By MICHAEL FOREMAN
BRISBANE - Cisco Systems has warned that a sharp drop in revenue may be the beginning of a much deeper and longer downturn than the company originally expected.
At the networking giant's annual Networkers conference in Brisbane last week, Gordon Astles, senior vice-president of Asia Pacific operations, sought to explain the phenomenon that CEO John Chambers has described as possibly the "fastest deceleration any company had ever experienced."
The sales slowdown began in January and was reflected in Cisco's last quarterly results for the period to January 27. These showed the rate of revenue growth had fallen to 55 per cent compared with 70 per cent in the previous quarter.
Mr Astles said the company now believed the downturn, which continued through February and March and is expected to result in Cisco's first quarter of negative growth, will last for at least three quarters.
"We are trying not to get too depressed about it, but for us to forecast that the quarter we are currently in, Q3 fiscal 2001, is the first time we are going to have negative growth quarter over quarter since the company's inception in 1986, means something is happening out there."
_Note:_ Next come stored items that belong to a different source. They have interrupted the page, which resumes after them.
At the ML-r2SCAN+rVV10 shifted to the HSE06 gap level, monoclinic magnesium zinc scandium selenide Mg3ZnSc8Se16 in P21/c, No. 14 shows a c-axis refractive index at 589 nm of 3.0.

At the ML-r2SCAN+rVV10 shifted to the HSE06 gap level, hexagonal aluminum antimonide AlSb3 in P63mc, No. 186 shows a c-axis refractive index at 589 nm of 4.3.

At the ML-r2SCAN shifted to the HSE06 gap level, orthorhombic silver indium hydride Ag2InH5 in Pnma, No. 62 shows a c-axis refractive index at 589 nm of 2.7.

At the ML-r2SCAN+rVV10 shifted to the HSE06 gap level, rhombohedral yttrium silver bismuth sulfide Y4AgBiS8 in R3m, No. 160 shows a c-axis refractive index at 589 nm of 2.6.

At the ML-r2SCAN shifted to the HSE06 gap level, tetragonal Ba-Ir-In-Sn compound BaIr4In2Sn4 in I-42m, No. 121 shows a c-axis refractive index at 589 nm of 4.9.

At the ML-r2SCAN+rVV10 shifted to the HSE06 gap level, tetragonal Hf7Sb8Pb7S33 in I-42d, No. 122 shows a c-axis refractive index at 589 nm of 3.6.

At the ML-r2SCAN shifted to the HSE06 gap level, rhombohedral indium rhodium fluoride InRhF6 in R-3, No. 148 shows a c-axis refractive index at 589 nm of 1.7.

At the ML-r2SCAN shifted to the HSE06 gap level, orthorhombic Ag5(PO4)F2 in Amm2, No. 38 shows a c-axis refractive index at 589 nm of 2.0.

At the ML-r2SCAN shifted to the HSE06 gap level, rhombohedral KIn(CO3)2 in R-3, No. 148 shows a c-axis refractive index at 589 nm of 1.5.

According to ML-r2SCAN shifted to the HSE06 gap, orthorhombic rubidium beryllium sulfide Rb2Be3S4 in Ibam, No. 72 has a c-axis refractive index at 589 nm of 2.1.

At the ML-r2SCAN shifted to the HSE06 gap level, rhombohedral Sr(NO3)2 in R-3, No. 148 shows a c-axis refractive index at 589 nm of 1.6.

At the ML-r2SCAN+rVV10 shifted to the HSE06 gap level, Cs2CuSiSe4 in Fddd shows a c-axis refractive index at 589 nm of 2.0.

According to ML-r2SCAN+U shifted to the HSE06 gap, Na6Mn5Be4Ag3F36 in Cmmm has a c-axis refractive index at 589 nm of 1.6.

At the ML-r2SCAN+rVV10 shifted to the HSE06 gap level, orthorhombic Ba5Al4Te4S7 in Imm2, No. 44 shows a c-axis refractive index at 589 nm of 2.4.

According to ML-r2SCAN+U shifted to the HSE06 gap, tetragonal samarium zirconium oxide Sm2Zr2O7 in I41/a, No. 88 has a c-axis refractive index at 589 nm of 2.1.

According to ML-r2SCAN+U shifted to the HSE06 gap, rhombohedral yttrium magnesium nickel oxide Y2MgNiO6 in R-3, No. 148 has a c-axis refractive index at 589 nm of 2.5.

According to ML-r2SCAN+U shifted to the HSE06 gap, rhombohedral nickel hafnium oxide NiHfO4 in R-3m, No. 166 has a c-axis refractive index at 589 nm of 3.1.

At the ML-r2SCAN+rVV10 shifted to the HSE06 gap level, monoclinic strontium indium tin sulfide Sr3In12Sn2S23 in Cc, No. 9 shows a c-axis refractive index at 589 nm of 2.6.

At the ML-r2SCAN shifted to the HSE06 gap + SOC level, tetragonal Ga2O2IBr in P4mm, No. 99 shows a c-axis refractive index at 589 nm of 2.1.

According to ML-r2SCAN shifted to the HSE06 gap, LaGaMoO6 in P21/m has a c-axis refractive index at 589 nm of 2.2.

At the ML-r2SCAN+rVV10 shifted to the HSE06 gap level, orthorhombic InPS4 in P222, No. 16 shows a c-axis refractive index at 589 nm of 2.3.

According to ML-r2SCAN+rVV10 shifted to the HSE06 gap, triclinic cesium yttrium sulfide CsYS2 in P-1, No. 2 has a c-axis refractive index at 589 nm of 2.2.

According to ML-r2SCAN+rVV10 shifted to the HSE06 gap, orthorhombic barium rhodium gallium selenide Ba2RhGaSe5 in Cmc21, No. 36 has a c-axis refractive index at 589 nm of 3.1.

At the ML-r2SCAN shifted to the HSE06 gap level, tetragonal Ba2OS in I-42d, No. 122 shows a c-axis refractive index at 589 nm of 2.1.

Mr Astles said the United States' general economic problems were beginning to affect the communications industry and the dropoff for Cisco's competitors Lucent and Nortel had been "nothing short of tragic."
Several broadband service providers had failed in the US and a side-effect of the dotcom fallout was that traditional bricks-and-mortar companies had less competitive pressure to go on to the web.
"If eToys are out of business, the pressure is off Toys'R'Us and it is likely to cut back spending on IT."
While admitting the slowdown would be "a test of Cisco's long-vaunted ability to manage," Mr Astles said Cisco's cash reserves of $US20 billion ($50.1 billion) would give the company "more runway than most" to overcome its problems. Cisco would also show the same flexibility in a shrinking market that it had demonstrated in periods of rapid growth.
The manufacture of 18 of the company's 20 product lines was outsourced and 55 per cent of all products was shipped to customers "without being touched by Cisco hands."
Mr Astles also pointed out that Cisco's San Jose headquarters was a campus of 43 buildings, none of which was taller than five levels. "We're ready in the worst-case scenario to spin off and sublease buildings."
While he hoped Cisco would increase its market share as "customers tend to gravitate towards the largest companies in uncertain times," the company announced last month that it would cut between 3000 and 5000 fulltime jobs, or between 7 and 11 per cent of its worldwide employee base of 44,000.
Mr Astles said the scale of redundancies in Asia Pacific, where Cisco employs over 3000 people, had not been decided.
"We have figured out what the underlying demand is and so far it's stronger [in Asia Pacific] than I'd anticipated. We'll know before the end of this quarter but I expect it will be less in this region than the rest of the corporation."
In New Zealand, Cisco employs 27 fulltime staff and one contractor, who are evenly divided between its offices in Wellington and Auckland.
New Zealand country manager Tim Hemingway said Cisco had already trimmed contractors.
"There has been no major impact on the business in New Zealand that required that but when the call comes out from the US to trim our cost we have to follow that line."
Channel and marketing manager Suzanne Hansen said the company had experienced a quiet period between December and January but this was largely because of seasonal factors.
* Michael Foreman attended the Networkers conference in Brisbane as a guest of Cisco.